··· Document segment ···

Friday, October 5, 2012

Scheduled Jobs

We have a bunch of scheduled jobs running on various systems, mostly run by the Linux cron and a few by Quartz. There are around 25 to 30 of them. I like to categorize, so this post is about the various categories of these jobs.

Daily Emails

Data Analytics

There are reports available on the application console, but emails serve 3 purposes
  1. Push paradigm - don't have to login into the console
  2. Certain reports are internal, does not make sense to build an UI
  3. Can forward these reports to interested parties who do not have access to the console

System Health

There is Cacti to monitor systems, but emails require no initiative from the user to see these reports, and that helps. Following information are sent out for each system (node):
  1. 15 min average CPU load throughout last 24 hours
  2. 15 min average memory utilization throughout last 24 hours
  3. Disk usage at the end of the day
There is a helper job running every 15 minutes to collect the data from all nodes

Log Reports

  1. Access log reports that provide a snapshot of number of requests to various URLs, including images and other static resources. Helps us to track hacking attempts, 404 and other errors, and general load on systems and specific services.
  2. Log mining - errors and other items in application logs. We log certain messages in a parsable format, so the jobs can extract relevant data and send reports.

Email Alerts

Service Status

Say we expect remote calls (or redirects) from an external service, but haven't received any in last "t" time. A monitoring job checks the database for such events (or lack of) and sends out email alerts.

Alerts are also sent out on certain application errors, say a remote service is not accessible or on code exceptions, but these are immediate, not sent by scheduled jobs.

···

Problem to solve -
From the post on scheduled jobs, list the three pieces of information that the System Health emails send out for each system (node).

··· Source information ···

Relaxed structures from a DFT study of the CsCl-type NiAl(110) / about 10 Å of melt-quenched Ti3SiN4 / CsCl-type NiAl(110) junction

They can include metastable forms and reference structures, such as a clean host or a free molecule. Learned potentials proposed many of the starting structures, and made any amorphous part.

The stack (Al80N40Ni80Si10Ti30), relaxed in r2SCAN under constraints:
240
Lattice="9.9204 0 0 3.3068 9.353 0 0 0 42" pbc="T T F"
Ni 1.653 1.169 6.5
Al 4.133 1.169 6.5
Ni 6.614 1.169 6.5
Al 9.094 1.169 6.5
Al 2.48 3.507 6.5
Ni 4.96 3.507 6.5
Al 7.44 3.507 6.5
Ni 9.92 3.507 6.5
Ni 3.307 5.846 6.5
Al 5.787 5.846 6.5
Ni 8.267 5.846 6.5
Al 10.747 5.846 6.5
Al 4.133 8.184 6.5
Ni 6.614 8.184 6.5
Al 9.094 8.184 6.5
Ni 11.574 8.184 6.5
Ni 0 0 8.525
Al 2.48 0 8.525
Ni 4.96 0 8.525
Al 7.44 0 8.525
Al 0.827 2.338 8.525
Ni 3.307 2.338 8.525
Al 5.787 2.338 8.525
Ni 8.267 2.338 8.525
Ni 1.653 4.676 8.525
Al 4.133 4.676 8.525
Ni 6.614 4.676 8.525
Al 9.094 4.676 8.525
Al 2.48 7.015 8.525
Ni 4.96 7.015 8.525
Al 7.44 7.015 8.525
Ni 9.92 7.015 8.525
Ni 1.661 1.173 10.542
Ni 6.619 1.162 10.507
Al 2.496 3.51 10.544
Ni 4.983 3.497 10.537
Ni 9.936 3.523 10.543
Ni 8.257 5.836 10.525
Ni 6.609 8.189 10.514
Ni 11.564 8.202 10.534
Al 4.15 1.159 10.554
Al 9.104 1.18 10.568
Al 7.459 3.497 10.58
Al 5.786 5.84 10.555
Ni 3.3 5.864 10.555
Al 10.736 5.874 10.563
Al 4.125 8.203 10.569
Al 9.086 8.191 10.556
Al 2.481 0.002 12.537
Al 5.82 2.33 12.538
Al 4.145 4.676 12.549
Al 7.415 7.021 12.525
Al 7.455 0.034 12.559
Ni 3.357 2.323 12.563
Al 0.859 2.361 12.572
Ni 1.677 4.708 12.553
Ni 6.622 4.677 12.64
Al 9.112 4.685 12.553
Ni 4.949 7.002 12.59
Ni 9.871 7.119 12.636
Al 12.41 7.063 12.563

Relaxed structures: IrAg8

One point defect at a time was put into IrAg8: Ag vacancy (next to 10 Ag and 2 Ir); Ag vacancy (next to 11 Ag and 1 Ir). The perfect cell has 27 atoms. Its lattice was held, and the atoms relaxed.

IrAg8 (I4/mmm), relaxed in r2SCAN (VASP):
{"group": "I4/mmm", "cell": {"a": 8.583, "c": 4.123}, "sites": [["Ag", "8h", 0.1642, 0.1642, 0.5], ["Ag", "8i", 0, 0.3307, 0], ["Ir", "2a", 0, 0, 0]]}

IrAg8 (I4/mmm), relaxed in PBEsol (VASP):
{"group": "I4/mmm", "cell": {"a": 8.487, "c": 4.064}, "sites": [["Ag", "8h", 0.1646, 0.1646, 0.5], ["Ag", "8i", 0, 0.3311, 0], ["Ir", "2a", 0, 0, 0]]}

A neutral Ag vacancy (next to 10 Ag and 2 Ir) in IrAg8 (I4/mmm), 27-atom cell, relaxed in r2SCAN (VASP):
{"group": "Fmm2", "cell": {"a": 12.138, "b": 12.368, "c": 12.138}, "sites": [["Ag", "4a", 0, 0, 0.3336], ["Ag", "8c", 0, 0.1651, 0.8361], ["Ag", "8c", 0, 0.1663, 0.1632], ["Ag", "8d", 0.1521, 0, 0.5061], ["Ag", "8d", 0.164, 0, 0.8336], ["Ag", "8d", 0.1686, 0, 0.1646], ["Ag", "16e", 0.1603, 0.1645, 0.6654], ["Ag", "16e", 0.1663, 0.1661, 0.3339], ["Ag", "16e", 0.1671, 0.1652, 0.0005], ["Ir", "4a", 0, 0, 0.0006], ["Ir", "8c", 0, 0.1705, 0.4974]]}

A neutral Ag vacancy (next to 10 Ag and 2 Ir) in IrAg8 (I4/mmm), 27-atom cell, relaxed in PBEsol (VASP):
{"group": "Fmm2", "cell": {"a": 12.002, "b": 12.191, "c": 12.002}, "sites": [["Ag", "4a", 0, 0, 0.3337], ["Ag", "8c", 0, 0.1651, 0.8356], ["Ag", "8c", 0, 0.1663, 0.1637], ["Ag", "8d", 0.1538, 0, 0.5054], ["Ag", "8d", 0.1643, 0, 0.8336], ["Ag", "8d", 0.1683, 0, 0.1649], ["Ag", "16e", 0.1609, 0.1646, 0.6655], ["Ag", "16e", 0.1663, 0.1663, 0.3338], ["Ag", "16e", 0.1672, 0.1652, 0.0004], ["Ir", "4a", 0, 0, 0.0004], ["Ir", "8c", 0, 0.1699, 0.4979]]}

A neutral Ag vacancy (next to 11 Ag and 1 Ir) in IrAg8 (I4/mmm), 27-atom cell, relaxed in r2SCAN (VASP):
{"group": "Imm2", "cell": {"a": 8.583, "b": 12.368, "c": 8.583}, "sites": [["Ag", "2a", 0, 0, 0.3341], ["Ag", "4c", 0.1643, 0.5, 0.836], ["Ag", "4c", 0.1667, 0.5, 0.1634], ["Ag", "4c", 0.1696, 0.5, 0.5005], ["Ag", "4d", 0, 0.3314, 0.6696], ["Ag", "4d", 0, 0.334, 0.3303], ["Ag", "8e", 0.1615, 0.1618, 0.8337], ["Ag", "8e", 0.1648, 0.1676, 0.1647], ["Ag", "8e", 0.1685, 0.1662, 0.5004], ["Ir", "2a", 0, 0, 0.0047], ["Ir", "4d", 0, 0.333, 0.9985]]}

A neutral Ag vacancy (next to 11 Ag and 1 Ir) in IrAg8 (I4/mmm), 27-atom cell, relaxed in PBEsol (VASP):
{"group": "Imm2", "cell": {"a": 8.487, "b": 12.191, "c": 8.487}, "sites": [["Ag", "2a", 0, 0, 0.3343], ["Ag", "4c", 0.1645, 0.5, 0.8356], ["Ag", "4c", 0.167, 0.5, 0.1638], ["Ag", "4c", 0.1693, 0.5, 0.5005], ["Ag", "4d", 0, 0.3316, 0.6692], ["Ag", "4d", 0, 0.334, 0.3306], ["Ag", "8e", 0.1619, 0.1621, 0.8335], ["Ag", "8e", 0.1651, 0.1675, 0.165], ["Ag", "8e", 0.1681, 0.1661, 0.5005], ["Ir", "2a", 0, 0, 0.0038], ["Ir", "4d", 0, 0.3329, 0.9986]]}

···

Reply to the task -
- 15 min average CPU load throughout last 24 hours
- 15 min average memory utilization throughout last 24 hours
- Disk usage at the end of the day